- WORK REQUIRED:
From the records below, extract only the lines running from the line with "- gas-phase reaction InEt2(hmds)" to the line with "- gas-phase reaction HfMe4", both lines included, reproducing them exactly.

- RECORDS FOR THIS TASK:
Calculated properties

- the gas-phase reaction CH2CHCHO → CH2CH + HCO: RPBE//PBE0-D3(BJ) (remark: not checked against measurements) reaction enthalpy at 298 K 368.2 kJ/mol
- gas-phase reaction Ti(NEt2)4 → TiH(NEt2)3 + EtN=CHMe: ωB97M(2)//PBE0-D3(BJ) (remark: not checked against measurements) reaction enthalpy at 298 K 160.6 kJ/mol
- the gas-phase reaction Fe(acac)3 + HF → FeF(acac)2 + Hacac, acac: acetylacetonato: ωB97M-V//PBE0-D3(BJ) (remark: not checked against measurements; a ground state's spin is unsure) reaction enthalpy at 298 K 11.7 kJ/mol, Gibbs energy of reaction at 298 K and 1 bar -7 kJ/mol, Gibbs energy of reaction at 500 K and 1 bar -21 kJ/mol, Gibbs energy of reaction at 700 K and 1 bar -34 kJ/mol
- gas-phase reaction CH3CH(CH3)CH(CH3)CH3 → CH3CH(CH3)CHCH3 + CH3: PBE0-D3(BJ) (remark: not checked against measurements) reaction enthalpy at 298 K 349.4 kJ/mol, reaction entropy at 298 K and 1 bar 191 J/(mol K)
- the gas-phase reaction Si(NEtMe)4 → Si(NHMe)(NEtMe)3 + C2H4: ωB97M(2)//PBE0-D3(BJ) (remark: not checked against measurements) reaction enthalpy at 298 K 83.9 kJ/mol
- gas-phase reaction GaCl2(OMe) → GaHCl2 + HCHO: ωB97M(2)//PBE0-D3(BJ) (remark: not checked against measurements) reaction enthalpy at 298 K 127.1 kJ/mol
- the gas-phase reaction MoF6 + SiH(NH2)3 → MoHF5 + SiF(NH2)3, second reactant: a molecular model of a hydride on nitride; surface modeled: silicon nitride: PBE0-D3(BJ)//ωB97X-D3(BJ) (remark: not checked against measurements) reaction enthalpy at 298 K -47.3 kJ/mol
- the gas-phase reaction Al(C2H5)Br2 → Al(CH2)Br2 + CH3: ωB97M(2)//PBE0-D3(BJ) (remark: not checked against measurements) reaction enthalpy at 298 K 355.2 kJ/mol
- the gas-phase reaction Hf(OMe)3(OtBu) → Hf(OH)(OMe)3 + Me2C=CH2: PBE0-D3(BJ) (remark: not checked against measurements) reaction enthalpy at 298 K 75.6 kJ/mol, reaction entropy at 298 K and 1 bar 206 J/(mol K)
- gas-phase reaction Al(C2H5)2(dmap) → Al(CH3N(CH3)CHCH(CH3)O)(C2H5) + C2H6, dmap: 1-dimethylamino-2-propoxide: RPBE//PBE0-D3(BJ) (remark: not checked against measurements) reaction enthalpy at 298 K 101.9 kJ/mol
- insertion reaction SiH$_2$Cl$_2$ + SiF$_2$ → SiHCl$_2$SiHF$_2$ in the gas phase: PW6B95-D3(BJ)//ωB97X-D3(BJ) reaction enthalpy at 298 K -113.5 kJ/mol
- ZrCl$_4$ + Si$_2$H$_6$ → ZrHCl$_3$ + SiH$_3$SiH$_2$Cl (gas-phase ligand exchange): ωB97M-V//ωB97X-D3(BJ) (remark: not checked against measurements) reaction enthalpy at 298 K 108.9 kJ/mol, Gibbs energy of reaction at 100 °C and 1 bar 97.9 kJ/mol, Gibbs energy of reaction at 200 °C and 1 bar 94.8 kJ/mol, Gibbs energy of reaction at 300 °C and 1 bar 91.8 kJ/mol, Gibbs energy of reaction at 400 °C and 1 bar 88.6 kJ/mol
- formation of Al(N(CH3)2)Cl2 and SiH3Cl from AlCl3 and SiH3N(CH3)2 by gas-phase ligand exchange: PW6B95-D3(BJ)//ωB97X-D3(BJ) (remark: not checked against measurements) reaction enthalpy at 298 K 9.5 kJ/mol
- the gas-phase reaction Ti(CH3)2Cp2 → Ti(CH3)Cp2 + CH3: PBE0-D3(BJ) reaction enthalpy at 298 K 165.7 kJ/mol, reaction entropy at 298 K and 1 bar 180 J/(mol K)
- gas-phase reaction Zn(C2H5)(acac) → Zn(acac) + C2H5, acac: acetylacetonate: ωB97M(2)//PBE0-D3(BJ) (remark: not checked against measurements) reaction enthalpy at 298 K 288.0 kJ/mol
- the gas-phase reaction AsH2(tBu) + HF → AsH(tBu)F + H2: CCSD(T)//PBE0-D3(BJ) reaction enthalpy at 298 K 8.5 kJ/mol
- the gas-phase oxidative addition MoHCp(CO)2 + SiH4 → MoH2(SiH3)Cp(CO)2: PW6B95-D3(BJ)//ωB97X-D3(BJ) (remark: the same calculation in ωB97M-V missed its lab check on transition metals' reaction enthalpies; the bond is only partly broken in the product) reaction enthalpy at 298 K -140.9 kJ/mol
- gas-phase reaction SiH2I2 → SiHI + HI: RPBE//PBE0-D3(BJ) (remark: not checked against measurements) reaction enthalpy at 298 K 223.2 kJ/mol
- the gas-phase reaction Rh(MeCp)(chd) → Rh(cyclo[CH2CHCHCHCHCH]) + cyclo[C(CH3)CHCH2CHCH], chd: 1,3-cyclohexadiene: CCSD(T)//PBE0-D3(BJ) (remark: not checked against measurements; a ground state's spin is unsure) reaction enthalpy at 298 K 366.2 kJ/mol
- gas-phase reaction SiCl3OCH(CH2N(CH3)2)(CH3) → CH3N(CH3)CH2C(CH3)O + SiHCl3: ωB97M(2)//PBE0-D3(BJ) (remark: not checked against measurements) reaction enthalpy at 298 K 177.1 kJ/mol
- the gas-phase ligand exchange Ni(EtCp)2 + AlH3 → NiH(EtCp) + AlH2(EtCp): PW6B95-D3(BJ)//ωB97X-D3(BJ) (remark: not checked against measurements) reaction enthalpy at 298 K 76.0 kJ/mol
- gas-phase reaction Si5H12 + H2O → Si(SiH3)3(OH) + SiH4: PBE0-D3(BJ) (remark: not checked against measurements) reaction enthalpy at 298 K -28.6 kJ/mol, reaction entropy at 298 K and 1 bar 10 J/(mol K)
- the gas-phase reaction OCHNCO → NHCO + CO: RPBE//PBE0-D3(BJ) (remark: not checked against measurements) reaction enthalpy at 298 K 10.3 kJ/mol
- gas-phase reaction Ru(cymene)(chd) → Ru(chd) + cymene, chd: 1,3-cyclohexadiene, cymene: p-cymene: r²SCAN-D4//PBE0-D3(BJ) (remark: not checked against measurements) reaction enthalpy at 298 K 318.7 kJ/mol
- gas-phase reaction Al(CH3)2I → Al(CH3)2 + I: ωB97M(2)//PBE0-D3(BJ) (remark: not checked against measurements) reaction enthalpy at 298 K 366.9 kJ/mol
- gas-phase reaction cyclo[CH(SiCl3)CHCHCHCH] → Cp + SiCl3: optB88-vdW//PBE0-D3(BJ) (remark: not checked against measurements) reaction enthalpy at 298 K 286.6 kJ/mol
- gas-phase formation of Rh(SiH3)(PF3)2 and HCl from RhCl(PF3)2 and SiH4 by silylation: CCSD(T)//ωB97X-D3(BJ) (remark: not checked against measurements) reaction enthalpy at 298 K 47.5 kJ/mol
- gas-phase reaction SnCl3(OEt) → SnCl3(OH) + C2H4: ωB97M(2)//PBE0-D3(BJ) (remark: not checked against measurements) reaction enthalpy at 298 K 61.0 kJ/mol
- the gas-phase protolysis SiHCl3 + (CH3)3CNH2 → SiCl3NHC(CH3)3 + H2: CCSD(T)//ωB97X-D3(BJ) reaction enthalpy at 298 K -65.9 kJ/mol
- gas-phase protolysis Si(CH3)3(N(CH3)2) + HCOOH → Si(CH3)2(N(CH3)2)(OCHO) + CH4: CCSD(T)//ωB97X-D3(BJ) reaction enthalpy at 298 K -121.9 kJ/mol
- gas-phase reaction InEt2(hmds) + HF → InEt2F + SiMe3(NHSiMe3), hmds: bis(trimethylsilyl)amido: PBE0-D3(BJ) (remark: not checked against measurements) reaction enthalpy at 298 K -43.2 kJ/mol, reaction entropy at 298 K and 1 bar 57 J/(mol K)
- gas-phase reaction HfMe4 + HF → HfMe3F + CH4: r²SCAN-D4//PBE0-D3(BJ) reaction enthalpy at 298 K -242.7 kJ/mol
--
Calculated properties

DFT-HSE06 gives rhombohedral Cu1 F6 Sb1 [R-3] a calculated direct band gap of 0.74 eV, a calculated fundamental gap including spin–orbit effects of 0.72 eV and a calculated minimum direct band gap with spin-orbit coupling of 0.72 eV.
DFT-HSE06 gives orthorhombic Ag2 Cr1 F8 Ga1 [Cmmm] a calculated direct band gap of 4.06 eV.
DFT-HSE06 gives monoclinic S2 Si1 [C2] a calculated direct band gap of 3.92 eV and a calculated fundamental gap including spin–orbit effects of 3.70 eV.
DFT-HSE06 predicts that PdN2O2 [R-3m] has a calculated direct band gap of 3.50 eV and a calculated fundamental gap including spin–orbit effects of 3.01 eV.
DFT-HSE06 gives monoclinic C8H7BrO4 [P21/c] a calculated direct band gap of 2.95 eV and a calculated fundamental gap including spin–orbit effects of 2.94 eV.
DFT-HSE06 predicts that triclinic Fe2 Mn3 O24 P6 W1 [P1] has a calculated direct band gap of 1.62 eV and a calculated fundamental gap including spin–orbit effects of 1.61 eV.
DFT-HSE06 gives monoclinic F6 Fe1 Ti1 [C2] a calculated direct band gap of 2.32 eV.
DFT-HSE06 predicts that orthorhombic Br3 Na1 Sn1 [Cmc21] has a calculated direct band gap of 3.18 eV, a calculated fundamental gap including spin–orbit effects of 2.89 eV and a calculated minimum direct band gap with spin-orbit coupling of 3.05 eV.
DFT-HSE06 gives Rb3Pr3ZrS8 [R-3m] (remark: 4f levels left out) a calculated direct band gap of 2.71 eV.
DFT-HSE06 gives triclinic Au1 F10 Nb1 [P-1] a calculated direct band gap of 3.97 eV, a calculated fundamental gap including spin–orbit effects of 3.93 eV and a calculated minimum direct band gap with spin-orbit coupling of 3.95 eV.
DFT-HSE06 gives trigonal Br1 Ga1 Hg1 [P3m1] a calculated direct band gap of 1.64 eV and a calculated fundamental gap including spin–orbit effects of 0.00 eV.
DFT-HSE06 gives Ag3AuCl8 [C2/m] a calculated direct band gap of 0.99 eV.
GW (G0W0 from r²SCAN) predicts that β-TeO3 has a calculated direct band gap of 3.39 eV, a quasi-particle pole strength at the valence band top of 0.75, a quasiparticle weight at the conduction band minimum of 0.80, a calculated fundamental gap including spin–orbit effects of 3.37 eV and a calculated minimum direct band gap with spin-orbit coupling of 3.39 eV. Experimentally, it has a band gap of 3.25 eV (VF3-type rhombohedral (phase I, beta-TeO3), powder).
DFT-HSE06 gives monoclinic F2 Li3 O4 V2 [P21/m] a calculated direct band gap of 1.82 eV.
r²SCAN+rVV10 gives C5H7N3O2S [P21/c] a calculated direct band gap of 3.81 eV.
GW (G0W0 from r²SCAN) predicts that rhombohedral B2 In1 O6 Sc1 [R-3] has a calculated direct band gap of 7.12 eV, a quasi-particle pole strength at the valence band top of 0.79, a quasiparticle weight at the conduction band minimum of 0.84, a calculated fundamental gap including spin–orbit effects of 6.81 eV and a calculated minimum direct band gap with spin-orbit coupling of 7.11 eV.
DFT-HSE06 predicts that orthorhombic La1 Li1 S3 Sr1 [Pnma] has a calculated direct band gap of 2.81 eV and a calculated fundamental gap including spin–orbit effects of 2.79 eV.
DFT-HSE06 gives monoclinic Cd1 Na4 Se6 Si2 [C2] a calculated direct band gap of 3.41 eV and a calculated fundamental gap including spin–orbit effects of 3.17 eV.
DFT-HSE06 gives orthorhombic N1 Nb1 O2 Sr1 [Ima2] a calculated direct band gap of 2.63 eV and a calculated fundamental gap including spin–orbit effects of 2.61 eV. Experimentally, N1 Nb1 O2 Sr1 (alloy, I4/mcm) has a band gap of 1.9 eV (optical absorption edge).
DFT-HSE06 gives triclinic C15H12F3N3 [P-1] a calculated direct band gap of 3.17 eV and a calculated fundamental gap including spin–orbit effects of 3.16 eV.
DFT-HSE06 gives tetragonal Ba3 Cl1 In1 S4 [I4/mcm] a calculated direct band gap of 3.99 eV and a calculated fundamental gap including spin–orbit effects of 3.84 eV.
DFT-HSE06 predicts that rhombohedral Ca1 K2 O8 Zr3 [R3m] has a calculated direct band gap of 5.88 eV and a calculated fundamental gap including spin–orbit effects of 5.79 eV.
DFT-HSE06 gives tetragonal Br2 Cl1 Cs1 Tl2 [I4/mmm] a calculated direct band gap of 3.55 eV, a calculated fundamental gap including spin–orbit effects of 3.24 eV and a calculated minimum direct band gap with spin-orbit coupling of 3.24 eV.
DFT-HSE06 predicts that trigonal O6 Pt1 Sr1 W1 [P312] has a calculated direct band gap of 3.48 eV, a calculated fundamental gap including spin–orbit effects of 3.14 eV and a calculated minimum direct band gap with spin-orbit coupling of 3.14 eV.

- OUTPUT OF THE EXERCISE:
- gas-phase reaction InEt2(hmds) + HF → InEt2F + SiMe3(NHSiMe3), hmds: bis(trimethylsilyl)amido: PBE0-D3(BJ) (remark: not checked against measurements) reaction enthalpy at 298 K -43.2 kJ/mol, reaction entropy at 298 K and 1 bar 57 J/(mol K)
- gas-phase reaction HfMe4 + HF → HfMe3F + CH4: r²SCAN-D4//PBE0-D3(BJ) reaction enthalpy at 298 K -242.7 kJ/mol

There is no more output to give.